US shale oil production.
International Energy Agency and Fitch Ratings warn about the impact of rising US production on oil prices. Reuters

Oil benchmarks remained broadly flat on Monday (6 March) after an International Energy Agency (IEA) official and Fitch Ratings each warned of a fresh oil supply glut.

At 9:26pm GMT, the West Texas Intermediate (WTI) front-month futures contract was down 0.26% or 14 cents at $53.19 per barrel, while the Brent contract for delivery in May was up 0.14% or 8 cents at $55.98 per barrel.

The downside drag on oil prices of higher US crude production being cancelled out by the upside risk of Opec and non-Opec production cuts has meant that oil benchmarks have barely budged from the current mid-$50 prices, and have shown little appetite for a climb to $60.

Speaking at CERAWeek in Houston, Texas, USA, Dr Fatih Birol, executive director of the International Energy Agency said: "We are witnessing the start of a second wave of a US shale oil glut. This second wave is unmistakable. Of course, there is a risk that oil prices could be heading lower."

Meanwhile in a note to its clients, ratings agency Fitch also said the recovery in US drilling activity will drive up shale oil production in the second half of 2017, "offsetting a portion of recent oil price gains.

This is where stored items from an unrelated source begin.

Computed values

* Hf4Zr2AlAs2 (Amm2, No. 38): LAK (remark: doubtful: it includes the strain energy of another functional's geometry) E_form -0.63 eV atom⁻¹
* Pb3Sn2SSe4 (I4/mmm, No. 139): optPBE-vdW (remark: doubtful: it includes the strain energy of another functional's geometry) E_form -0.56 eV atom⁻¹
* Nb2Pt2Ag3Pd5 (Cm, No. 8): SCAN+rVV10 (remark: doubtful: it includes the strain energy of another functional's geometry) E_form -0.32 eV atom⁻¹
* Li2Ba2BiSb (Imma, No. 74): vdW-DF2 (remark: doubtful: it includes the strain energy of another functional's geometry) E_form -0.97 eV atom⁻¹
* ZrVN2 (P3m1): LDA E_form -1.94 eV atom⁻¹
* Ta3Al2C (P4_132, No. 213): MACE-MPA-0 (machine-learned potential) E_form -0.48 eV atom⁻¹
* TiVGe (Pnma, No. 62): GGA-PBEsol E_form -0.62 eV atom⁻¹
* ordered Mo1.5W0.5Sb3 (Cm, No. 8): SOGGA E_form 0.00 eV atom⁻¹
* Zr6Zn5In (Immm, No. 71): HSE (remark: doubtful: it includes the strain energy of another functional's geometry) E_form -0.28 eV atom⁻¹
* Ta3NbC (C2/m, No. 12): HSE (remark: doubtful: it includes the strain energy of another functional's geometry) E_form -0.38 eV atom⁻¹
* Sr2Pd6Sn (C2/m, No. 12): HSE E_form -0.72 eV atom⁻¹
* SrZn2In (R3m, No. 160): r2SCAN+SOC E_form -0.30 eV atom⁻¹
* BaSrTa2N2O4 (Cm, No. 8): LDA (remark: doubtful: it includes the strain energy of another functional's geometry) E_form -2.73 eV atom⁻¹
* TlCdF2Br (P4mm, No. 99): LDA (remark: doubtful: it includes the strain energy of another functional's geometry) E_form -1.72 eV atom⁻¹
* ordered In0.5Al0.5Se (P-1, No. 2): r²SCAN (remark: doubtful: it includes the strain energy of another functional's geometry) E_form -0.78 eV atom⁻¹
* Sc3FeC4 (Immm, No. 71): r2SCAN+rVV10 E_form -0.57 eV atom⁻¹
* RbKGe2H6 (Pm, No. 6): GGA-PBEsol E_form -0.15 eV atom⁻¹
* SrPtSb2 (Cmcm, No. 63): r²SCAN E_form -0.85 eV atom⁻¹
* Mg2HgHf3Ti3Ag3 (Cmm2): rev-vdW-DF2 (remark: doubtful: it includes the strain energy of another functional's geometry) E_form -0.10 eV atom⁻¹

"US rig counts have nearly doubled from their lows in May 2016, which has contributed to a rebound in crude production stateside to over nine million barrels per day (bpd). We expect this upswing in production to continue throughout 2017 due to the rise in rig activity, increased capital expenditure budgets, and the roughly two- to four-month lag between spudding shale wells and production," the agency noted.

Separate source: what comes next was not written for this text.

r2SCAN run on CuMg3O4 [I4/mcm] finished: theoretical density = 4.46 g/cm3, ΔE vs. competing phases = 21 meV/atom, cohesive energy = 4.95 eV/atom
r2SCAN run on BiCrO4 [I4_1/amd] (remark: the magnetic order is undecided) finished: largest site-resolved magnetic moment = 0.84 μB, μ0M = 0.14 T, unsigned degree of spin polarisation at EF = 100 %, ferromagnetic stabilization energy relative to the lowest competing magnetic order = 22 meV per magnetic atom
r2SCAN run on YCuP [P63/mmc] finished: modulus of rigidity = 81 GPa, tensile modulus = 199 GPa
r2SCAN+U run on AlCrF6 [R-3] finished: formation energy = -3.5 eV/atom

Fitch's current base case Brent price assumption is for $52.50 per barrel in 2017, while its WTI price assumption is for $50 per barrel. However, the agency's base case does not factor in the effects of "a potential US border adjustment tax" proposed by President Donald Trump.

On a related note, Russian energy minister Alexander Novak told CERAWeek earlier in the session that the Kremlin will achieve a 300,000 bpd production cut by the end of April. However, Novak said Russia will not decide on extending its production cut deal with Opec and 10 other non-Opec producers until the middle of 2017.